To facilitate the deployment of fine-tuned models in intelligent grading scenarios for K-12 education, this study designed a standardized structured recognition inference process for answer sheet responses. This ensures efficiency, accuracy, and standardization throughout the inference workflow, as detailed below:
(1) Reasoning Interface Preparation: Establish an interface for obtaining answer sheet detection and matching results. Utilize POST requests supporting the multipart/form-data format. Accept request parameters including handwriting OCR type (ocr_type), API keys (api_key/secret_key), detection region list (regions), answer sheet image file (file), and recognition language (lang).Specifically: - Set ocr_type to handwriting (for handwritten OCR) - Set lang to ch (Chinese, for Chinese language answer sheets) or en (English, for English answer sheets) based on subject type - The regions parameter is a JSON string containing the indices and bounding box coordinates for each detection area. The interface returns recognition results in application/json format, containing the index of each detection region and the corresponding handwritten text content, enabling seamless integration with subsequent scoring systems.
(2) Inference Input Configuration: Use primary/secondary school answer sheet images as the model’s core input, alongside a standardized detection region list (regions) to specify answer areas requiring recognition. Define the user instruction for model inference as “Sequentially extract content from designated answer sheet regions and return in JSON format” to ensure output format compliance. Set reasonable model inference hyperparameters, including maximum generation length, Top-p sampling value, and temperature coefficient, to balance inference accuracy and speed. The maximum generation length is set to 1024, the Top-p sampling value to 0.7, and the temperature coefficient to 0.95.

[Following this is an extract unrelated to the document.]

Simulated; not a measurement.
{"series": "Pt through graphene with no defect, under biaxial tension", "what_changes": "the strain", "about": "These values are gathered from the members' own records, and the series may have further members that aren't given here. A pair of members is compared in the methods that have both. The methods disagree on it if two put it in opposite orders, each by more than any stated margin, and it's otherwise too close to tell if one is within that margin. Signs are counted likewise. A percentage is null where the mean size is within the margin. Agreement between methods doesn't show that they're right.", "quantities": [{"quantity": "the barrier for one neutral atom to pass through, from where it lands on the upper face (0 where it falls into the opening; a low one can hide a deep trap, as it leaves out the energy to get away), in eV", "methods_and_checks": ["Plane-wave PAW DFT in our DFT code, on a neutral, free-standing sheet. r²SCAN+rVV10 (in TaS₂ and NbS₂, rev-vdW-DF2) relaxed the minima and paths, which the learned potential PET-MAD-S 1.6 proposed, and the other functionals are single points at its structures. The barriers are unchecked, as we found no measured one for a metal's passage through a known opening. Against related measurements, mostly on supported sheets or bulk crystals, r²SCAN+rVV10 missed two of our marks. Taking a top under the free atom's energy plus 0.3 eV as passable, it gave 4 of 5 reported outcomes (3 of them inferred with DFT's help), but not the only one that was blocked, Au at bilayer silica. For K on graphene it gave a binding 46% (0.46 eV) stronger, and a height just over 7% lower, than those on graphite, against marks of 25% and 7%. It met our marks on 6 bond lengths in graphene's holes (1.2% off on average; 4 are EXAFS fits of N-doped carbon powders) and on adatoms' sites and magnetism (5 of 6 right, but not Co's site). The search can miss a lower path or minimum. A second one, with other random starts and twice the effort, moved 5 of 58 random cases' barriers by over 0.1 eV: one down by 0.4 eV (53%), and four up by 8 to 14%. Another learned potential led DFT to a barrier over 0.1 eV lower in 2 of 27 (by 4 to 5%), and to such a deeper minimum in 1 of 28 (by 7% of its binding). Cells about twice as large moved 10 barriers by 0.05 eV on average (1.5% of their mean, but 45% of the smallest), and their binding energies by up to 7%, though the cases that depend most on the k-mesh weren't among them. In 4 cases VASP, on the same structures, differed by up to 0.02 eV in the barrier (at most 8%) and up to 0.13 eV in the binding energy (29% of that one)."], "members": [{"member": "0%", "r²SCAN+rVV10": 9.12, "HSE06+rVV10": 9.92, "rev-vdW-DF2": 8.66, "RPBE": 8.42}, {"member": "2%", "note": "In r²SCAN+rVV10 the cell's moment is 0 μB at the upper landing and 2 at the top, so the barrier assumes that the spin changes freely on the way.", "r²SCAN+rVV10": 8.76, "HSE06+rVV10": 9.35, "rev-vdW-DF2": 8.68, "RPBE": 8.73}, {"member": "4%", "r²SCAN+rVV10": 6.52, "HSE06+rVV10": 6.57, "rev-vdW-DF2": 6.81, "RPBE": 7.35}, {"member": "6%", "r²SCAN+rVV10": 4.65, "HSE06+rVV10": 4.67, "rev-vdW-DF2": 4.75, "RPBE": 5.12}], "agreement": {"margin": 0.1, "all methods": {"on_each_member's_sign": {"agree": 4, "disagree": 0}, "on_each_pair's_order": {"agree": 5, "disagree": 1}}, "HSE06+rVV10 against r²SCAN+rVV10": {"on_each_member's_sign": {"agree": 4, "disagree": 0}, "on_each_pair's_order": {"agree": 6, "disagree": 0}, "mean_difference": 0.365, "mean_absolute_difference_as_percent_of_the_mean_size": 5.0, "mean_absolute_difference_in_changes_between_members_as_percent_of_their_mean_size": 18.4}, "rev-vdW-DF2 against r²SCAN+rVV10": {"on_each_member's_sign": {"agree": 4, "disagree": 0}, "on_each_pair's_order": {"agree": 5, "disagree": 0, "too_close_to_tell": 1}, "mean_difference": -0.0375, "mean_absolute_difference_as_percent_of_the_mean_size": 3.2, "mean_absolute_difference_in_changes_between_members_as_percent_of_their_mean_size": 15.5}, "RPBE against r²SCAN+rVV10": {"on_each_member's_sign": {"agree": 4, "disagree": 0}, "on_each_pair's_order": {"agree": 5, "disagree": 1}, "mean_difference": 0.143, "mean_absolute_difference_as_percent_of_the_mean_size": 7.0, "mean_absolute_difference_in_changes_between_members_as_percent_of_their_mean_size": 32.5}}}, {"quantity": "the atom's binding energy in the deepest minimum that was found at the opening with the sheet's atoms in their places, from the free atom (positive where it binds), in eV", "methods_and_checks": ["Plane-wave PAW DFT in our DFT code, on a neutral, free-standing sheet. r²SCAN+rVV10 (in TaS₂ and NbS₂, rev-vdW-DF2) relaxed the minima and paths, which the learned potential PET-MAD-S 1.6 proposed, and the other functionals are single points at its structures. The barriers are unchecked, as we found no measured one for a metal's passage through a known opening. Against related measurements, mostly on supported sheets or bulk crystals, r²SCAN+rVV10 missed two of our marks. Taking a top under the free atom's energy plus 0.3 eV as passable, it gave 4 of 5 reported outcomes (3 of them inferred with DFT's help), but not the only one that was blocked, Au at bilayer silica. For K on graphene it gave a binding 46% (0.46 eV) stronger, and a height just over 7% lower, than those on graphite, against marks of 25% and 7%. It met our marks on 6 bond lengths in graphene's holes (1.2% off on average; 4 are EXAFS fits of N-doped carbon powders) and on adatoms' sites and magnetism (5 of 6 right, but not Co's site). The search can miss a lower path or minimum. A second one, with other random starts and twice the effort, moved 5 of 58 random cases' barriers by over 0.1 eV: one down by 0.4 eV (53%), and four up by 8 to 14%. Another learned potential led DFT to a barrier over 0.1 eV lower in 2 of 27 (by 4 to 5%), and to such a deeper minimum in 1 of 28 (by 7% of its binding). Cells about twice as large moved 10 barriers by 0.05 eV on average (1.5% of their mean, but 45% of the smallest), and their binding energies by up to 7%, though the cases that depend most on the k-mesh weren't among them. In 4 cases VASP, on the same structures, differed by up to 0.02 eV in the barrier (at most 8%) and up to 0.13 eV in the binding energy (29% of that one)."], "members": [{"member": "0%", "r²SCAN+rVV10": 1.75, "HSE06+rVV10": 1.6, "rev-vdW-DF2": 1.86, "RPBE": 1.09}, {"member": "2%", "r²SCAN+rVV10": 1.89, "HSE06+rVV10": 1.75, "rev-vdW-DF2": 1.97, "RPBE": 1.18}, {"member": "4%", "r²SCAN+rVV10": 2.07, "HSE06+rVV10": 1.93, "rev-vdW-DF2": 2.13, "RPBE": 1.34}, {"member": "6%", "r²SCAN+rVV10": 2.28, "HSE06+rVV10": 2.13, "rev-vdW-DF2": 2.32, "RPBE": 1.52}], "agreement": {"margin": 0.1, "all methods": {"on_each_member's_sign": {"agree": 4, "disagree": 0}, "on_each_pair's_order": {"agree": 5, "disagree": 0, "too_close_to_tell": 1}}, "HSE06+rVV10 against r²SCAN+rVV10": {"on_each_member's_sign": {"agree": 4, "disagree": 0}, "on_each_pair's_order": {"agree": 6, "disagree": 0}, "mean_difference": -0.145, "mean_absolute_difference_as_percent_of_the_mean_size": 7.3, "mean_absolute_difference_in_changes_between_members_as_percent_of_their_mean_size": 2.3}, "rev-vdW-DF2 against r²SCAN+rVV10": {"on_each_member's_sign": {"agree": 4, "disagree": 0}, "on_each_pair's_order": {"agree": 6, "disagree": 0}, "mean_difference": 0.0725, "mean_absolute_difference_as_percent_of_the_mean_size": 3.6, "mean_absolute_difference_in_changes_between_members_as_percent_of_their_mean_size": 13.0}, "RPBE against r²SCAN+rVV10": {"on_each_member's_sign": {"agree": 4, "disagree": 0}, "on_each_pair's_order": {"agree": 5, "disagree": 0, "too_close_to_tell": 1}, "mean_difference": -0.715, "mean_absolute_difference_as_percent_of_the_mean_size": 35.8, "mean_absolute_difference_in_changes_between_members_as_percent_of_their_mean_size": 18.1}}}]}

(3) Model Inference Execution: Deploy the fine-tuned and weight-merged Qwen2.5-VL-7B-Instruct model to the inference environment. The inference process comprises three steps: First, extract visual features from the answer sheet image via the visual encoder, precisely locating each answer region using the detection area list. Second, fuse visual and textual features through the text encoder and multimodal projection layer to extract handwritten text content from the answer regions. Third, generate standardized JSON results containing the index of each detected region and its corresponding text content according to user instructions.
(4) Weight Merging and Inference Validation: After model training completes, the ‘LLaMA-Factory-cli export’ command merges model weights. By specifying parameters such as the base model path, adapter path, and fine-tuning type, it combines the LoRA-fine-tuned adapter weights with the base model weights to generate complete model weights ready for direct inference. After inference, model accuracy is validated by comparing outputs against human annotations to ensure the model meets intelligent grading requirements.
The inference process follows standardized steps from interface preparation and input configuration to model execution and result output. The intelligent grading inference workflow is illustrated in Figure 4.

4. Experimental Validation and Results Analysis
To validate the effectiveness and feasibility of the multimodal model fine-tuning scheme designed in this study, targeted experimental verification was conducted. The experimental environment, dataset, and experimental design were clearly defined to ensure the reliability and persuasiveness of the experimental results.
(1) Hardware Environment: The experiments utilized a server equipped with two A16 GPUs, each with 40GB of GPU memory, providing sufficient computational power to support distributed training and inference of multimodal models. The server CPU was an Intel Xeon Gold series, with 128GB of memory, ensuring smooth data processing and model operation during experiments. This hardware environment aligns with the computational resources available in K-12 educational settings, ensuring the generalizability of the experimental results.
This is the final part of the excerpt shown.